The enhanced extraction framework extracts text and metadata from complex document types such as PDF forms, images, and structured data. This extensible framework allows different handlers to be plugged in that use different extraction engines, from IBM or other third-parties, extracting text from different document types. An initial set of handlers are provided in the Content Cortex 26.0.0, and additional handlers are added in future releases.

Overview

The Content Engine includes text extraction capabilities for document indexing and content-based retrieval. By default, text is extracted and indexed but not saved. With persistent text extraction, the extracted text is stored as an annotation on each document through the Text Extraction Annotation class. This stored text supports multiple purposes: content-based retrieval (CBR) indexing, vector indexing, document summarization, and generative AI inferences. For more information about the persistent text extraction classes and properties, see Persistent Text Extract Extensions.

Enhanced extraction builds on persistent text extraction by introducing an extensible handler framework. This framework allows you to integrate specialized text extraction engines alongside the default Oracle Outside In Technology (OIT) engine. Each specialized handler can extract additional metadata and process complex document types that OIT cannot handle effectively.

Enhanced extraction workflow

When a document with persistent text extraction enabled enters the extraction queue, the system follows this workflow:
  1. The system checks whether enhanced extraction is configured for the document class.
  2. If no enhanced extraction handlers are configured, the system uses Oracle Outside In Technology (OIT) for text extraction.
  3. If enhanced extraction handlers are configured, they execute in priority order. Each handler examines the document to determine if it can process it. If a handler can process the document, it extracts the text and metadata. If not, the handler passes the document to the next handler in the priority chain.
  4. The system stores the extracted text and metadata annotations on the document for use in indexing, summarization, and generative AI inferences.

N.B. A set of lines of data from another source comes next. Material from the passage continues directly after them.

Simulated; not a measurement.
{"material": "amorphous Hf₀.₇Mg₀.₃O₁.₇ on 4H-SiC", "family": "amorphous insulators on GaN and silicon carbide", "design": {"channel": "4H-SiC", "host": "Hf", "guest": "Mg", "share": 0.3, "nitrogen": 0}, "what": "one periodic stack of amorphous Hf₀.₇Mg₀.₃O₁.₇ and 4H-SiC(0001), with two interfaces", "formula": "Hf26Mg11C120H24O75Si120", "method": "Quenched from the melt with the learned potential PET-MAD, and partly relaxed in r²SCAN with the channel's inner planes held. The barriers use this stack's line-up, HSE06 edges for the channel, and dielectric-dependent PBE0 edges for the vibrating glass. The channel is two mirrored halves, whose backs are capped with hydrogen and face each other across a gap.", "check_against_measurements": {"summary": "Barriers for holes were compared with 18 photoemission values from three groups, mostly of simple oxides on GaN. A change of insulator within one group's values was 0.63 eV off, against 1.03 eV for predicting no change, but among the metal oxides alone it was hardly better than predicting no change. Barriers for electrons failed the same check (1.6 eV off, no better than no change), and oxynitrides, the interface's own dipole and the other properties are unchecked.", "properties": {"barrier for holes": {"bar": "missed, with an error in a change of 0.63 eV, where 0.5 was allowed and predicting no change gives 1.03", "least_change_taken_as_resolved": "0.65 eV"}}, "failed": {"barrier for electrons": "an error in a change of 1.63 eV, against a bar of 0.50 and 1.60 for predicting no change"}}, "known_limit": "Against 12 measured cases on GaN and SiC, ten of this method's conduction edges were within about 0.8 eV, as often high as low. MgO's was about 3 eV too low, and that of an oxide of Al and Ti 1.5 eV too high. So a change in the barrier for electrons between insulators was no better than predicting none.", "caveats": ["By our own rule, a cell is partly crystallised if its cations' strongest Bragg peak is over half a perfect crystal's. Glassy ones have 0.15 to 0.4 of it, and some lie between.", "The hybrid's gaps of these glasses can miss those of real films by about 2 eV either way. Silica's is 9.9 eV against 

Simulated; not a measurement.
{"formula": "MgCo3In2", "space_group": "P4/mmm", "property": "plasma frequency and Fermi velocity", "method": {"name": "r²SCAN", "program": "The DFT code and BoltzTraP2 26.3.1", "known_error": "In our tests on 28 metals, its plasma frequencies missed the measured ones by 13% in the median and were mostly too high, most of all in the magnets Fe and FeSn, at 1.7 and 2.6 times the measured."}, "notes": ["BoltzTraP2 interpolated the bands from 3402 irreducible k-points. The sums over the Fermi surface are at 300 K, without spin–orbit coupling, averaged over magnetic domains. The plasma frequency is Drude's, unscreened. All electrons are taken to have one mean free path λ, which isn't calculated. Correlations that make electrons heavier are left out.", "These are the figures of the magnetic order that is given, and can change much with that order.", "The remaining notes are on the crystal's structure and ground state.", "r²SCAN puts the magnetic metals Cr, Fe and Co too low in energy beside many of their compounds, so one that has been made can seem unstable, most of all where that element is among its competing phases.", "r²SCAN can give a metal moments that are too large, or that the real one lacks, and can choose the wrong order."], "caution": "The crystal's structure or ground state is in some doubt; see the notes after the results.", "structure": {"cell": {"a": 3.154, "c": 9.191}, "sites": [["Mg", "1a", 0, 0, 0], ["Co", "1d", 0.5, 0.5, 0.5], ["Co", "2h", 0.5, 0.5, 0.1669], ["In", "2g", 0, 0, 0.3289]], "relaxed_in": "r²SCAN", "starting_structure": "a guess, made by putting other elements into a known structure and scaling its cell"}, "values": {"plasma_frequency_eV": 3.22, "rms_fermi_velocity_1e5_m_per_s": 3.86, "resistivity_times_mean_free_path_1e-16_ohm_m2": 20.1, "lowest_plasma_frequency_eV": 2.69, "highest_plasma_frequency_eV": 3.45, "resistivity_times_mean_free_path_along_best_axis_1e-16_ohm_m2": 17.4, "resistivity_times_mean_free_path_along_worst_axis_1e-16_ohm_m2": 29.3}, "ground_state": {"method": "r²SCAN", "program": "dft", "energy_above_hull_meV_per_atom": 227, "magnetic_order": "antiferromagnetic"}, "notes_on_the_results": {"notes": ["The plasma frequency is 3.45 eV in the ab plane and 2.69 along c, with a root mean square of 3.22. On their own k-mesh, these sums have 0.41 states per eV and atom at the Fermi level.", "The resistivity times λ is 17.4 × 10⁻¹⁶ Ω m² in the ab plane and 29.3 along c, with a harmonic mean of 20.1.", "The remaining notes are on the crystal's structure and ground state.", "In its magnetic order, a distortion strains the crystal by up to 1.7%, which is averaged out in the structure that is given."]}, "run_times": {"this_property": ["r²SCAN single point with band energies, 16 runs (12 atoms, 486 k-points, spin-polarised): from 23 s (bands at 84 k-points) to 56 s (bands at 320 k-points) on 16 vCPUs (AMD EPYC), summing to 11 min.", "BoltzTraP2, band interpolation and Boltzmann transport, 4 runs (12 atoms, 16 bands): from 5 s (84 irreducible k-points) to 16 s (1,252 irreducible k-points) on 4 vCPUs (AMD EPYC), summing to 34 s.", "BoltzTraP2, band interpolation and Boltzmann transport (12 atoms, 16 bands, 3,402 irreducible k-points): 49 s on 32 vCPUs (AMD EPYC).", "Together these used 3.5 vCPU-hours."]}}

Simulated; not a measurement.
{"formula": "CuHgUI6", "space_group": "C2", "property": "band gap", "method": {"name": "HSE06, without phonons or spin–orbit coupling", "program": "dft", "known_error": "We have no test on such magnets, and in our tests on four magnetic dioxides of actinides HSE06 missed the measured gap by 0.3 eV on average."}, "notes": ["Whether the gap is direct is judged in the zone of the magnetic cell, which is twice as large as the crystal's primitive cell and folds its bands.", "HSE06 with spin–orbit coupling isn't set up here for magnets.", "Spin–orbit coupling, which is left out, splits a partly filled f shell, and may change this gap markedly.", "The remaining notes are on the crystal's structure and ground state.", "r²SCAN binds monovalent Cu in halides too weakly against divalent Cu and the metal, by 0.3 to 0.5 eV for each Cu atom in our tests against measurement. So it makes the real CuCl, CuBr and CuI unstable, and halides with less Cu too stable.", "A partly filled 5f shell has several states in r²SCAN, and a calculation can end in one that is up to 0.1 eV per atom above the lowest, with another gap and another ranking of the magnetic orders.", "The ground state's moments on uranium are the spins alone, without the orbital moments that spin–orbit coupling brings. The real moments on uranium, and their order, may be quite different, or they may vanish.", "r²SCAN puts the filled 5f levels of uranium too high and the empty ones too low, which can close a gap.", "Without a U, r²SCAN+rVV10 can turn an insulating oxide or halide with moments into a metal.", "r²SCAN+rVV10 can give a metal moments that are too large, or that the real one lacks, and can choose the wrong order."], "caution": "The crystal's structure or ground state is in some doubt; see the notes after the results.", "structure": {"cell": {"a": 7.173, "b": 13.432, "c": 7.007, "beta": 88.08}, "sites": [["Cu", "2a", 0, 0, 0], ["Hg", "2b", 0, 0.2756, 0.5], ["U", "2a", 0, 0.5831, 0], ["I", "4c", 0.183, 0.0783, 0.7205], ["I", "4c", 0.172, 0.749, 0.7471], ["I", "4c", 0.22, 0.4202, 0.7828]], "relaxed_in": "r²SCAN+rVV10", "starting_structure": "a calculated one from the Alexandria database"}, "values": {"band_gap_eV": 0.27, "gap_type": "indirect", "least_direct_gap_eV": 0.35, "band_gap_with_spin_orbit_eV": null}, "ground_state": {"method": "r²SCAN+rVV10", "program": "dft", "energy_above_hull_meV_per_atom": 96, "band_gap_eV": 0.0, "band_gap_with_spin_orbit_eV": 0.0, "magnetic_order": "antiferromagnetic"}, "notes_on_the_results": {"notes": ["The remaining notes are on the crystal's structure and ground state.", "The crystal's relaxation moved far from the starting structure.", "The crystal's strongest bonds, judged by their lengths, formed chains before its relaxation, and now form a three-dimensional network.", "Spin–orbit coupling takes the ground state's density of states at the Fermi level from 0.17 to 0.25 per eV per atom."]}, "run_times": {"this_property": ["HSE06 single point with band energies, 4 runs (18 atoms, 18 k-points, spin-polarised): from 52 min (bands at 7 k-points) to 66 min (bands at 14 k-points) on 32 vCPUs (Intel Xeon), summing to 4.0 h.", "PBEsol+U single point, 2 runs (18 atoms, 4 k-points, spin-polarised): 22 s to 3.2 min each on 4 vCPUs (Intel Xeon).", "PBEsol+U search for the lowest filling of the orbitals (18 atoms, 4 k-points, spin-polarised, light settings): 5.0 min on 4 vCPUs (Intel Xeon).", "Together these used 128 vCPU-hours."]}}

1.8}], "agreement": {"margin": 0.03, "all methods but RPBE": {"on_each_member's_sign": {"agree": 4, "disagree": 0}, "on_each_pair's_order": {"agree": 4, "disagree": 1, "too_close_to_tell": 1}}, "all methods": {"on_each_member's_sign": {"agree": 4, "disagree": 0}, "on_each_pair's_order": {"agree": 0, "disagree": 6}}, "HSE06-D3(BJ) against r²SCAN+rVV10": {"on_each_member's_sign": {"agree": 4, "disagree": 0}, "on_each_pair's_order": {"agree": 5, "disagree": 0, "too_close_to_tell": 1}, "mean_difference": -0.233, "mean_absolute_difference_as_percent_of_the_mean_size": 10.4, "mean_absolute_difference_in_changes_between_members_as_percent_of_their_mean_size": 30.8}, "rev-vdW-DF2 against r²SCAN+rVV10": {"on_each_member's_sign": {"agree": 4, "disagree": 0}, "on_each_pair's_order": {"agree": 4, "disagree": 1, "too_close_to_tell": 1}, "mean_difference": -0.468, "mean_absolute_difference_as_percent_of_the_mean_size": 21.0, "mean_absolute_difference_in_changes_between_members_as_percent_of_their_mean_size": 56.8}, "ωB97M-V against r²SCAN+rVV10": {"on_each_member's_sign": {"agree": 4, "disagree": 0}, "on_each_pair's_order": {"agree": 6, "disagree": 0}, "mean_difference": -0.09, "mean_absolute_difference_as_percent_of_the_mean_size": 4.3, "mean_absolute_difference_in_changes_between_members_as_percent_of_their_mean_size": 36.8}, "RPBE against r²SCAN+rVV10": {"on_each_member's_sign": {"agree": 4, "disagree": 0}, "on_each_pair's_order": {"agree": 0, "disagree": 6}, "mean_difference": -1.08, "mean_absolute_difference_as_percent_of_the_mean_size": 48.4, "mean_absolute_difference_in_changes_between_members_as_percent_of_their_mean_size": 305.4}}}]}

Use cases for enhanced extraction

Enhanced extraction is useful in the following scenarios:
  • Extracting form fields from PDF forms with proper field-to-value associations.
  • Extracting text from images and scanned documents using optical character recognition (OCR).
  • Extracting structured data such as tables and key-value pairs from documents.
  • Preserving document structure and formatting through markdown rendering.
  • Improving search accuracy and relevance for complex document types.

Enhanced extraction components

Enhanced extraction is available through Content Engine system add-ons. For more information about the add-ons, see Enhanced Extraction Extensions, PDF Forms Extensions, and Watson Extraction Extensions. The add-ons provide the following components:
  • An extraction handler that processes specific document types and produces text and metadata annotations. Multiple handlers can be configured with different priorities. The framework supports the following handlers:
    • PDF Forms handler: Extracts form fields from PDF forms using the PDFBox library. Produces a key-value pairs annotation containing the form fields in JSON format. For more information, see PDF Forms Extensions.
    • Watson Text Extraction handler: Extracts text from images and structured data using Watson Document Understanding. Available as a SaaS solution through watsonx.ai Text Extraction or as an on-premises solution. Produces plain text, markdown, key-value pairs, and tables annotations. For more information, see Watson Extraction Extensions.
    • Oracle OIT handler: The default fallback handler that processes documents when no specialized handler is configured or when other handlers cannot process the document.
  • An Enhanced Extraction Annotation that stores the extracted metadata in formats such as key-value pairs, tables, or markdown. The MIME type is set to application/x-ibm.enhanced-extract.
  • A Text Extraction Annotation that stores the plain text extract of the document content.

Enhanced extraction characteristics

When you work with enhanced extraction, note the following characteristics:
  • Enhanced extraction requires persistent text extraction to be enabled for the document class.
  • You can configure multiple handlers for a document class. Each handler has a priority that determines its execution order.
  • Only one handler processes each document. Each handler examines the document and either processes it or passes it to the next handler in the priority chain.
  • Handlers can produce multiple annotation types: plain text, markdown, key-value pairs, and tables.
  • Applications can specify which annotation format to use for indexing, summarization, and generative AI inferences.
  • Enhanced extraction is configured at the document class level. Subclasses inherit the configuration from their parent class.